Supervised machine learning models can be regarded as empirical models that are even more “assumption free” than traditional statistical models. In contrast to mechanistic models where rules and hypotheses are explicitly and mathematically encoded, and in contrast to statistical models where assumptions of the data distribution are made for specifying the model, machine learning approaches modelling from the flip side: from the data to the insight (Breiman, 2001). Rules are not encoded by a human, but discovered by the machine. Machine learning models learn from patterns in the data for making new predictions, rather than relying on theory and a priori knowledge of the system. In that sense, machine learning follows a new modelling paradigm. The learning aspect in machine learning refers to the automatic search process and the guidance of the model fitting by some feedback signal (loss function) that are employed in machine learning algorithms (see also Chapter 10).

The aspect of “patterns in the data” is key here. Often, these patterns are fuzzy. Rule-based algorithms have a limited capacity for dealing with such problems. Symbolic artificial intelligence is based on rules and underlies, for example, a computer playing chess (Chollet & Allaire, 2018). However, where rules cannot be encoded from the outset, symbolic artificial intelligence has reached its limits. A breakthrough in learning from fuzzy patterns in the data has been enabled by deep learning. Through multiple layers of abstraction of the data, deep learning models identify underlying, abstract, relationships and use them for prediction. Deep learning has been extremely successful in solving problems, e.g., in image classification, speech recognition, or language translation.
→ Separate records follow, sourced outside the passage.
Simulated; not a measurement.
{"formula": "LaAsO4", "space_group": "I4_1/a", "property": "electronic permittivity and Born charges", "method": {"name": "HSE06 perturbation theory, with the ions held, on the structure from r²SCAN", "program": "dft", "known_error": "In our tests of HSE06 on 19 crystals without moments, the electronic permittivity was typically 2% from the measured one, and at worst 35% too low."}, "notes": ["The indices and the reflectance, at normal incidence, hold well below the gap and above the vibrations, and the polarisability is by Clausius and Mossotti's relation. A single permittivity is a mean over directions, and the single index and the reflectance follow from the mean electronic permittivity. The principal indices are listed lowest first, and the birefringence is their spread.", "Tensors have x along a and y in the plane of a and b, and a Born tensor is that of the atom at its site's listed position, with a row for each direction of the field.", "The structure's stability wasn't tested in HSE06.", "The remaining notes are on the crystal's structure and ground state.", "A real form can lie above another if it is made at high pressure or temperature. DFT can also misrank two forms, as r²SCAN puts rutile above anatase, and hcp Co above bcc.", "The gap in r²SCAN is typically 20 to 30% too narrow, by our tests."], "caution": "The crystal's structure or ground state is in some doubt; see the notes after the results.", "values": {"electronic_permittivity": 3.54, "refractive_index": 1.88, "principal_refractive_indices": [1.87, 1.886, 1.886], "birefringence": 0.016, "reflectance_below_the_gap": 0.093, "electronic_polarisability_Å3_per_formula_unit": 8.75, "electronic_permittivity_tensor": [[3.56, 0, 0], [0, 3.56, 0], [0, 0, 3.5]], "born_charges_e": [{"site": "La", "mean": 4.31, "tensor": [[4.28, -0.04, 0], [0.04, 4.28, 0], [0, 0, 4.38]]}, {"site": "As", "mean": 3.88, "tensor": [[4.01, 0.07, 0], [-0.07, 4.01, 0], [0, 0, 3.62]]}, {"site": "O", "mean": -2.05, "tensor": [[-1.89, 0.52, 0.02], [0.54, -2.25, 0.56], [-0.02, 0.59, -2.0]]}]}, "structure": {"origin_choice": 2, "cell": {"a": 5.189, "c": 11.881}, "sites": [["La", "4a", 0, 0.25, 0.125], ["As", "4b", 0, 0.25, 0.625], ["O", "16f", 0.129, 0.0061, 0.7014]], "relaxed_in": "r²SCAN", "starting_structure": "a calculated one from the Materials Project"}, "ground_state": {"method": "r²SCAN", "program": "dft", "energy_above_hull_meV_per_atom": 8, "magnetic_order": "none"}, "notes_on_the_results": {"notes": ["The remaining notes are on the crystal's structure and ground state.", "The crystal lies 8 meV per atom above another structure of this formula, one from the Materials Project in space group P2_1/c."]}, "run_times": {"this_property": ["HSE06 single point (12 atoms, 16 k-points): 6 s on 16 vCPUs (AMD EPYC).", "HSE06 DFPT permittivity and Born charges with their ground state, 2 runs (12 atoms): 2.8 min (16 k-points) and 4.9 min (75 k-points) on 16 vCPUs (AMD EPYC).", "Together these used 2.1 vCPU-hours."]}}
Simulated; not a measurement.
{"formula": "NiBe", "space_group": "Pm-3m", "property": "phonon spectrum", "method": {"name": "harmonic phonons by finite displacements in r²SCAN", "program": "The DFT code for the forces and phonopy 4.13 for the interpolation, with our own scripts for the force constants and sums", "known_error": "In our tests on crystals that r²SCAN makes metals without moments, the entropy at 298 K was typically 2% from the measured one and at worst 13% too low (13 crystals), the highest optical frequency at Γ, without any longitudinal shift, typically 4% and at worst 14% (14), and the zone's boundary wasn't tested."}, "notes": ["The force constants are from frozen waves at 14 distinct wavevectors, on a superlattice that is at least 14 Å across.", "The electrons are smeared by 0.15 eV, which weakens any anomaly that comes from the Fermi surface.", "The sums over the modes are given whether or not the crystal survives to each temperature, and leave out anharmonicity, thermal expansion and the electrons' part.", "The k-points can move a metal's low modes far: in our tests a denser mesh raised one by half in one metal, and made a large imaginary one real in another.", "An instability that the Fermi surface causes between the calculated wavevectors could be missed, as could a weak one to a uniform strain.", "The Debye temperature is that of a Debye spectrum with the same mean frequency, and can lie far from the usual one, which rests on the sound waves.", "The dispersion's lines are in the reciprocal axes of the conventional cell, and run from Γ up to the wave that doubles the primitive cell. A point with * is interpolated, which is least sure for the lowest branches, and can make a real mode imaginary."], "structure": {"cell": {"a": 2.588}, "sites": [["Ni", "1a", 0, 0, 0], ["Be", "1b", 0.5, 0.5, 0.5]], "relaxed_in": "r²SCAN", "starting_structure": "a calculated one from the Materials Project"}, "values": {"has_imaginary_modes": false, "highest_frequency_cm-1": 522, "optical_frequencies_at_gamma_cm-1": [503, 503, 503], "frequencies_at_zone_boundary_cm-1": {"M": [184, 184, 214, 487, 502, 502], "X": [200, 200, 274, 512, 512, 522], "R": [259, 259, 259, 510, 510, 510]}, "dispersion_cm-1": {"(ζ, 0, 0)": {"ζ = 0": [0, 0, 0, 503, 503, 503], "ζ = 1/8*": [77, 77, 105, 501, 505, 505], "ζ = 1/4": [141, 141, 197, 507, 507, 508], "ζ = 3/8*": [184, 184, 256, 509, 509, 519], "ζ = 1/2": [200, 200, 274, 512, 512, 522]}, "(ζ, ζ, 0)": {"ζ = 0": [0, 0, 0, 503, 503, 503], "ζ = 1/8*": [77, 104, 156, 498, 506, 509], "ζ = 1/4": [143, 174, 235, 498, 504, 516], "ζ = 3/8*": [176, 208, 218, 495, 501, 505], "ζ = 1/2": [184, 184, 214, 487, 502, 502]}, "(ζ, ζ, ζ)": {"ζ = 0": [0, 0, 0, 503, 503, 503], "ζ = 1/8": [106, 106, 182, 501, 501, 513], "ζ = 1/4": [197, 197, 235, 503, 503, 507], "ζ = 3/8": [242, 246, 246, 502, 507, 507], "ζ = 1/2": [259, 259, 259, 510, 510, 510]}}, "density_of_states": {"bin_width_cm-1": 40, "percent_of_modes": [0, 0, 2, 4, 15, 22, 7, 0, 0, 0, 0, 0, 50, 0]}, "mean_frequency_cm-1": 354, "mean_frequency_by_element_cm-1": {"Ni": 222, "Be": 486}, "debye_temperature_of_the_mean_frequency_K": 679, "widest_gap_cm-1": 213, "branch_groups": [{"branches": 3, "range_cm-1": [0, 274], "kinetic_energy_percent": {"Ni": 94}}, {"branches": 3, "range_cm-1": [487, 522], "kinetic_energy_percent": {"Be": 94}}], "zero_point_energy_meV_per_atom": 65.8, "vibrational_free_energy_meV_per_atom": {"50 K": 66, "100 K": 65, "200 K": 58, "298 K": 43, "600 K": -37, "1000 K": -200}, "vibrational_entropy_J_per_K_mol_atoms": {"50 K": 0.5, "100 K": 3.2, "200 K": 10.7, "298 K": 17.6, "600 K": 32.7, "1000 K": 44.9}, "isochoric_heat_capacity_J_per_K_mol_atoms": {"50 K": 1.6, "100 K": 6.9, "200 K": 15.0, "298 K": 19.3, "600 K": 23.3, "1000 K": 24.3}, "isochoric_specific_heat_at_298_K_J_per_g_K": 0.569, "mean_on_site_force_constant_N_per_m": {"Ni": 193, "Be": 129}, "rms_displacement_along_one_axis_at_298_K_Å": {"Ni": 0.061, "Be": 0.078}, "rms_displacement_along_one_axis_at_0_K_Å": {"Ni": 0.038, "Be": 0.064}}, "ground_state": {"method": "r²SCAN", "program": "dft", "energy_above_hull_meV_per_atom": 0, "magnetic_order": "none"}, "notes_on_the_results": {"notes": ["The zone's boundary is listed only where a wave doubles the cell. The softest mode there has 81% of its kinetic energy on Ni and 19% on Be. Be moves furthest."]}, "run_times": {"this_property": ["r²SCAN single point (2 atoms, 16,000 k-points): 9 s on 4 vCPUs (Intel Xeon).", "r²SCAN single point, 18 runs: from 25 s (4 atoms, 8,000 k-points) to 3.0 min (16 atoms, 2,000 k-points) on 16 vCPUs, summing to 25 min.", "phonopy, phonon spectrum and thermal properties from given force constants (2 atoms): 2 s on 4 vCPUs (AMD EPYC).", "phonopy, phonon density of states from given force constants (2 atoms): 3 s on 4 vCPUs (AMD EPYC).", "phonopy, phonon dispersion from given force constants (2 atoms): 2 s on 4 vCPUs (AMD EPYC).", "Together these used 6.7 vCPU-hours."]}}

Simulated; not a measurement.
{"formula": "Na2CdGe2Se6", "space_group": "Cc", "property": "an insulator's quasiparticle gap, as photoemission measures it", "method": {"name": "G₀W₀, starting from the crystal as relaxed in r²SCAN+rVV10", "program": "dft", "settings": {"start": "HSE06"}, "as_run": ["G₀W₀ from HSE06, by the DFT code, on the structure that r²SCAN+rVV10 relaxed in the DFT code, with the screening's full dependence on frequency and without spin–orbit coupling or phonons."], "by_quantity": ["band gap, least direct gap: G₀W₀ from HSE06"], "in_general": "One step of many-body perturbation theory corrects a starting functional's band edges for screened exchange and correlation. Excitons, phonons and spin–orbit coupling, which usually lower absorption edges, are left out. Started from r²SCAN it averaged 0.1 eV above 24 simple solids' measured gaps, and started from HSE06 0.3, scattering by 0.2. From r²SCAN, shallow filled d levels left gaps too narrow, by 1.4 eV in CuCl and 0.5 in ZnO, probably partly because our basis is incomplete. The DFT code calculates the quasiparticle levels. Our own scripts extrapolate them in plane waves and k-points, interpolate the corrections onto the crystal's denser bands, and for heavy atoms may estimate spin–orbit coupling from its effect in r²SCAN."}, "notes": ["G₀W₀ from HSE06, by the DFT code, on the structure that r²SCAN+rVV10 relaxed in the DFT code, with the screening's full dependence on frequency and without spin–orbit coupling or phonons."], "structure": {"cell": {"a": 7.542, "b": 13.22, "c": 12.11, "beta": 98.49}, "sites": [["Na", "4a", 0, 0.0042, 0], ["Na", "4a", 0.1095, 0.3009, 0.633], ["Cd", "4a", 0.1692, 0.2515, 0.2906], ["Ge", "4a", 0.0483, 0.3599, 0.0106], ["Ge", "4a", 0.3589, 0.0228, 0.7623], ["Se", "4a", 0.0892, 0.0581, 0.2732], ["Se", "4a", 0.1279, 0.4333, 0.8438], ["Se", "4a", 0.3158, 0.3449, 0.1322], ["Se", "4a", 0.3433, 0.1884, 0.8182], ["Se", "4a", 0.3755, 0.2865, 0.4835], ["Se", "4a", 0.3898, 0.0034, 0.0697]], "relaxed_in": "r²SCAN+rVV10", "starting_structure": "a measured one from the Crystallography Open Database"}, "values": {"band_gap_by_G₀W₀_from_HSE06_in_eV": 3.19, "least_direct_gap_by_G₀W₀_from_HSE06_in_eV": 3.19, "excess_of_the_least_direct_gap_over_the_band_gap_by_G₀W₀_from_HSE06_in_eV": 0}, "notes_on_the_results": {"notes": ["Band gap by G₀W₀: 3.19 eV, direct, at Γ.", "In HSE06, G₀W₀'s two edge states lie 2.45 eV apart. With bare exact exchange in place of HSE06's exchange and correlation they would lie 8.1 eV apart, so screening takes back 4.9 eV. The quasiparticles' weights Z are 0.78 at the top and 0.81 at the bottom.", "Convergence: 12 k-points, with the screening and the empty bands cut off at 100 eV, give an unconverged 3.15 eV. Extrapolating the mesh, from 3 and 12 points, changes that by +0.01 eV. Extrapolating the basis, by runs with harder PAW files and cutoffs of up to 260 eV on a coarser mesh, from r²SCAN, and by a remainder that is fitted to higher cutoffs in small cells, changes it by +0.03 eV. The numerical error is about ±0.05 eV, mostly from the basis.", "Spin–orbit coupling narrows r²SCAN's gap by 0.06 eV."], "on_the_method": {"caveats": ["The numerical error is about ±0.05 eV, mostly from the basis."], "uncertainty_of_the_calculation": {"band gap": "0.05 eV"}}}, "run_times": {"this_calculation": ["G₀W₀@HSE06 quasiparticle energies with their ground state (22 atoms, 3 k-points, 1,518 bands, 100 eV screening cutoff): 45 s on 16 vCPUs (AMD EPYC).", "G₀W₀@HSE06 quasiparticle energies with their ground state (22 atoms, 12 k-points, 1,518 bands, 100 eV screening cutoff): 2.4 min on 60 vCPUs (AMD EPYC).", "G₀W₀@r²SCAN quasiparticle energies with their ground state, 2 runs (22 atoms, 1 k-point): 23 s (1,518 bands, 100 eV screening cutoff) and 60 s (1,621 bands, 105 eV screening cutoff) on 4 vCPUs (AMD EPYC).", "G₀W₀@r²SCAN quasiparticle energies with their ground state (22 atoms, 1 k-point, 3,036 bands, 165 eV screening cutoff): 49 s on 16 vCPUs (Intel Xeon).", "G₀W₀@r²SCAN quasiparticle energies with their ground state (22 atoms, 1 k-point, 5,846 bands, 260 eV screening cutoff): 77 s on 60 vCPUs (AMD EPYC).", "r²SCAN+rVV10 single point with band energies (22 atoms, 18 k-points, bands at 4 k-points): 11 s on 16 vCPUs (AMD EPYC).", "r²SCAN single point (22 atoms, 18 k-points): 24 s on 4 vCPUs (AMD EPYC).", "r²SCAN single point (22 atoms, 75 k-points): 55 s on 16 vCPUs (Intel Xeon).", "r²SCAN single point with band energies (22 atoms, 18 k-points, bands at 45 k-points): 25 s on 16 vCPUs (Intel Xeon).", "r²SCAN single point with band energies, 2 runs (22 atoms, 18 k-points): 21 s (bands at 2 k-points) and 29 s (bands at 5 k-points) on 4 vCPUs (AMD EPYC).", "r²SCAN+SOC single point with band energies (22 atoms, 18 k-points, with a search for the band edges over many further k-points): 52 s on 16 vCPUs (Intel Xeon).", "Together these used 4.9 vCPU-hours."]}}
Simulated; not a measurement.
{"formula": "Mn3Sn", "space_group": "P6_3/mmc", "property": "barrier to an atom's migration", "of": {"atom": "Mn", "mechanism": "vacancy", "path": "the easiest that leads in all three directions"}, "method": {"name": "r²SCAN in a supercell, on paths from nudged elastic bands in the learned potential PET-OMat", "program": "The DFT code, with UPET 0.3.1 and ASE 3.30 for the paths", "known_error": "For vacancies in eight pure metals in our tests, plain r²SCAN missed measured barriers by 0.12 eV on average."}, "notes": ["The barrier is the least energy, above the lowest form of one isolated vacancy, at which the hops that were found join into one network in three directions. The energy to make the vacancy, its binding to other defects, and zero-point motion are left out.", "The supercell has 64 atoms and repeats every 9.2 Å, with the crystal's lattice held. The vacancy is neutral, since the crystal is a metal.", "Only hops between Mn's own sites were tried, though in an alloy a path through another element's may be lower.", "Fixed settings of the search for hops, unless a run says otherwise: BFGS relaxes the defect's forms to 0.015 eV/Å or for 150 steps, whichever comes first. A band starts with 5 to 9 images between its ends, and has springs of 1 eV/Å² and the improved tangent. FIRE moves it to 0.3 eV/Å or for 25 steps, and then, with its top image climbing and looser limits for the others, to 0.04 eV/Å or for 80 steps. A band that passes a resting place is split there. A top image that hasn't settled is then moved on its own, by BFGS. A hop is given up if its ends relax to other places, if over 0.12 eV/Å is left on its top image, or if an atom jumps over 2.2 Å between images. In a larger cell BFGS relaxes each form and saddle to 0.01 eV/Å or for 110 steps, with a saddle kept from moving along its band. Any band still running 120 minutes into the search is stopped, and so is any relaxation at 180 minutes.", "Fixed settings of DFT's correction of a hop: it takes up to 10 quasi-Newton steps, which start from the potential's force constants and move no atom over 0.2 Å. They end once the next is predicted to change the energy by under 0.02 eV, or 0.06 after the last that is allowed, and that change is added. A saddle whose first forces reach 0.15 eV/Å (rms) is also tested by a step off it.", "The values leave out spin–orbit coupling.", "The remaining notes are on the crystal's structure and ground state.", "A real form can lie above another if it is made at high pressure or temperature. DFT can also misrank two forms, as r²SCAN puts rutile above anatase, and hcp Co above bcc.", "r²SCAN can give a metal moments that are too large, or that the real one lacks, and can choose the wrong order.", "r²SCAN's large moments on Mn made several metals' volumes over 5% too large in our tests."], "caution": "Some of these results are doubtful; see the notes after them.", "values": {"barrier_in_all_three_directions_eV": 1.05, "hops_calculated_in_DFT": [{"between": "the plain vacancy and the plain vacancy", "length_Å": 2.82, "saddle_above_the_lowest_form_eV": 0.72}, {"between": "the plain vacancy and the plain vacancy", "length_Å": 2.95, "direction": "along a", "saddle_above_the_lowest_form_eV": 1.05}], "energy_above_the_lowest_form_eV": {"the split vacancy": 0.0, "the plain vacancy": 0.11}, "neighbours_of_the_moving_atom": {"at_the_limiting_saddle": "3 Sn at 2.59 to 2.65 Å and 5 Mn at 2.75 to 3.06 Å", "nearest_other_atom_there": "Mn at 3.51 Å", "nearest_Sn_there_had_they_not_moved": "2.33 to 2.51 Å", "nearest_Sn_when_it_is_on_its_lattice_site": "4 at 2.87 Å"}, "by_the_learned_potential_alone": {"barrier_in_all_three_directions_without_size_correction_eV": 1.08, "energies_along_the_limiting_hop_without_size_correction_eV": [0.0, 0.27, 0.84, 1.08, 0.84, 0.29, 0.0], "limiting_hop_bows_by_Å": 0.0}}, "structure": {"cell": {"a": 5.743, "c": 4.621}, "sites": [["Mn", "6h", 0.8381, 0.6762, 0.25], ["Sn", "2c", "1/3", "2/3", 0.25]], "relaxed_in": "r²SCAN", "starting_structure": "a measured one from the Crystallography Open Database"}, "ground_state": {"method": "r²SCAN", "program": "dft", "energy_above_hull_meV_per_atom": 17, "magnetic_order": "antiferromagnetic"}, "notes_on_the_results": {"notes": ["The potential's own values come from structures that the learned potential PET-OMat relaxed and DFT didn't. The potential was trained on PBE.", "As the potential relaxes it in this supercell, without DFT, the vacancy is lowest on a single site. It is 0.29 eV higher when split, with one Mn between two empty sites that lie 2.79 Å apart (that Mn has 7 Mn at 2.50 to 2.92 Å and 1 Sn at 2.82 Å).", "The barrier isn't corrected for the strain between the defect and its periodic copies, which is often worth 0.1 eV. The potential's correction, from a cell of 192 atoms (14.7 Å), wasn't applied, since the potential is too far from r²SCAN here.", "The supercell's net moment is 4.3 μB with the vacancy at rest, and 4.0 at the saddle, where the moving Mn has 3.9. Each was started from one pattern of spins, and other states of the spins or orbitals, which weren't searched, could shift the barrier. Hops that differ only in the spins of their two sites count as one, so another of them may be lower.", "On the potential's vacancy and saddle, r²SCAN found forces of 0.20 eV/Å (rms). Relaxing them in r²SCAN moved atoms by up to 0.33 Å. That took 2 steps for the vacancy and 2 steps for the saddle.", "The easiest path, which crosses the crystal along c, takes 0.72 eV, by a calculation that rests partly on structures which only the potential relaxed.", "For such a defect a potential can be much farther from DFT than for a simple ion in a salt. To the potential this lattice is stretched, with a mean tension of 4.8 GPa, which can shift its own values. PET-OMat takes no spins as input, and learned mostly from parallel ones.", "In the supercell the potential has 0.68 eV for the saddle that limits its own easiest path, and on the same structures, with no atom moved, a second potential, MACE-MPA-0, has 0.66 eV.", "The search follows a limited number of forms and hops, and can miss a lower path. Of 15 candidate hops, 12 were followed to a saddle, and 9 of those proved to be several hops in a row.", "The remaining notes are on the crystal's structure and ground state.", "The crystal lies 17 meV per atom above another structure of this formula, one built by analogy with a form of Ni₃Sn, in space group Pm-3m.", "A non-collinear magnetic order, of which none was calculated, is likely to be lower.", "In its magnetic order, a distortion strains the crystal by up to 0.4% and shifts atoms by up to 0.04 Å, which is averaged out in the structure that is given."]}, "run_times": {"this_property": ["The learned potential PET-OMat, relaxations and nudged elastic bands for a vacancy's hops (63 atoms, at least 12 paths, minima and saddles relaxed again with 191 atoms): 4.9 min on 16 vCPUs (AMD EPYC).", "The learned potential PET-OMat, finite-difference Hessian to precondition DFT's steps, 4 runs (63 atoms): 28 to 30 s each on 4 vCPUs, summing to 1.9 min.", "r²SCAN single point, 2 runs (63 atoms, 80 k-points, spin-polarised): 32 to 39 min each on 16 vCPUs (AMD EPYC).", "r²SCAN single point, 10 runs (63 atoms, 80 k-points, spin-polarised): 13 to 24 min each on 32 vCPUs, summing to 3.1 h.", "Together these used 120 vCPU-hours."]}}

However, the abstraction comes at the cost of interpretability. Deep learning models and machine learning models in general are used with an emphasis on prediction and have seen particularly wide adoption in fields where a false prediction has acceptable consequences (An inappropriate book recommendation based on your previous purchases is not grave.) (Knüsel et al., 2019). The model itself remains a black box and its utility for hypothesis testing is limited. This challenge has spurred the field of interpretable machine learning, where solutions are sought for uncovering the black box and probe the model for its trustworthiness.

Chapters 8-11 lead into the world of machine learning and introduce the essential steps of the modelling workflow without delving into deep learning. Together with its preceeding chapters, this completes the toolbox required for making the first data scientific steps for applications in Geography and Environmental Sciences. This may be only just the beginning…